Every time you grow a file, for example with dd, some place is allocated for the new data. Eventually, the file could be fragmented, i.e. data could be spread in several chunks through the disk. Fragmentation is a well known source of slowness (when reading and writing) and therefore file system implementations often try to avoid it. Fragmentation is way more expensive with spinning disks (the head needs to travel to successive chunks) than with SSD, yet most file system implementations use spinning-disk optimized strategies with SSD.

A combination of third, fourth and fifth "tricks" described in the documentation mentioned above might explain why writing to the subdirectory is faster in your case.

The fifth trick is that the disk volume is cut up into 128MB block groups. […] When a directory is created in the root directory, the inode allocator scans the block groups and puts that directory into the least heavily loaded block group that it can find.

As a result, emzed2 was probably created in an empty block of 128MB.

The fourth trick is that all the inodes in a directory are placed in the same block group as the directory, when feasible.

Consequently, /data/testfile is created in (probably heavily loaded) root block group, while /data/emzed2/testfile is created in (probably empty) emzed2 block group.

The third trick […] is that it tries to keep a file's data blocks in the same block group as its inode.

For /data/emzed2/testfile, the file system will first allocate all data blocks in the emzed2 block group. If this block was initially empty, for the first 128MB, this means no fragmentation at all. For /data/testfile, the file system will first fill the root block group if it was not filled yet, and then look for other places to store data.

Also, you are growing the file 32 bytes at a time. Fortunately, file systems such as ext4 allocate more data than what you request (by chunks of 8kb in the case of ext4) and tries to delay allocation. You probably would see a similar pattern with bs=8196, but the speed difference might decrease with larger block sizes.

### [INSTRUCTIONS FOR THE TASK]
Using the passage on file fragmentation, explain why fragmentation costs more on spinning disks than on SSD. Keep it to one or two sentences.

### [ENTRIES SHOWN]
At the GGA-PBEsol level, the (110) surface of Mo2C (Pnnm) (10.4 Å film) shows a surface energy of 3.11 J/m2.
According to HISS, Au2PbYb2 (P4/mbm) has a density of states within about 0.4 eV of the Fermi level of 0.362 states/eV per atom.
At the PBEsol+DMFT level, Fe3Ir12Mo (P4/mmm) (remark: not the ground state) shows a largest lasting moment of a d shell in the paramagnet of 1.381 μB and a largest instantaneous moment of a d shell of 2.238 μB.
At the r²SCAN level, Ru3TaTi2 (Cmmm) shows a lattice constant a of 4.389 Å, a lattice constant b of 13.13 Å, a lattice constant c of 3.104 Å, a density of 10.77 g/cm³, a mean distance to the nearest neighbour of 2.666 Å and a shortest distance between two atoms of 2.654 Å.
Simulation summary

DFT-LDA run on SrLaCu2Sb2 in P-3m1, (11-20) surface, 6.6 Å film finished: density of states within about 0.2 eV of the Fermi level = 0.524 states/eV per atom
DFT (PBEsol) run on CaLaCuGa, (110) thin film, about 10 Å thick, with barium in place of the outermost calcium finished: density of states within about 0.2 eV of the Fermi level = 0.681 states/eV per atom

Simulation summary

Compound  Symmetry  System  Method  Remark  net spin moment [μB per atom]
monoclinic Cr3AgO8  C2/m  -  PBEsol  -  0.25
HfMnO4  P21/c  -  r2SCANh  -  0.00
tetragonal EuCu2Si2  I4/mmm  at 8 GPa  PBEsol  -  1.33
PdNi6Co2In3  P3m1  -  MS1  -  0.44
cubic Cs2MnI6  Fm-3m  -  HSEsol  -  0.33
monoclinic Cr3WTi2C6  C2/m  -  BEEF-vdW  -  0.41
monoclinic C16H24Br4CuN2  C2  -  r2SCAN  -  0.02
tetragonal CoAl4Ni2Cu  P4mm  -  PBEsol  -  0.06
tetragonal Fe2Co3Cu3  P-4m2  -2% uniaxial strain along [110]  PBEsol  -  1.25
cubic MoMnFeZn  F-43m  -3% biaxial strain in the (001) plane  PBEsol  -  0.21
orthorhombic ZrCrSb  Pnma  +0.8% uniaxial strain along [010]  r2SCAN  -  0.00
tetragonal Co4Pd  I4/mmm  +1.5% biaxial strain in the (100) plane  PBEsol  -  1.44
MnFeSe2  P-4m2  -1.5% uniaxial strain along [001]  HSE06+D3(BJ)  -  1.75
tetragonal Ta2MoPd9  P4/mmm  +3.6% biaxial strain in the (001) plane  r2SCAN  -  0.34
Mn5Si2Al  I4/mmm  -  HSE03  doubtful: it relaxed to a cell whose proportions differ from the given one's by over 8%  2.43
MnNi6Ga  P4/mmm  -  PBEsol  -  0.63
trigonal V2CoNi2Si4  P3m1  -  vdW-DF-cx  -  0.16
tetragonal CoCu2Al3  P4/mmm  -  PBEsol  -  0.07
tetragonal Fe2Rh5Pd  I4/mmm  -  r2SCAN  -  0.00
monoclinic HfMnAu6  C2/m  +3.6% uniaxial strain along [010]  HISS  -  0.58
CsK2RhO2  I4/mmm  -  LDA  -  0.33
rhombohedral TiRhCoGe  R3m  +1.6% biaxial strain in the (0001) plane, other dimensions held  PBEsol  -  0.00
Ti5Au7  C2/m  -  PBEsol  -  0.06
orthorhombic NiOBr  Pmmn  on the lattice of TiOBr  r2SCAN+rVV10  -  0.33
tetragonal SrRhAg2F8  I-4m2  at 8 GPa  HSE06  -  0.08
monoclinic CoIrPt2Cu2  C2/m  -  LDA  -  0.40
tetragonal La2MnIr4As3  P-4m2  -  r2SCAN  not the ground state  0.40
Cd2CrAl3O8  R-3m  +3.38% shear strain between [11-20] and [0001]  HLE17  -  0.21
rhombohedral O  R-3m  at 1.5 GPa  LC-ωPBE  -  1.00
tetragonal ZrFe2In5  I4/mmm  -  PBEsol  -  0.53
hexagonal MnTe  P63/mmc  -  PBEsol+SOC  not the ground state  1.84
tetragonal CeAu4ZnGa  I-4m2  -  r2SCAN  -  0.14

### [EXERCISE ANSWER]
On a spinning disk, the head needs to travel to successive chunks when a file's data is spread over the disk. This makes fragmentation way more expensive there than with SSD.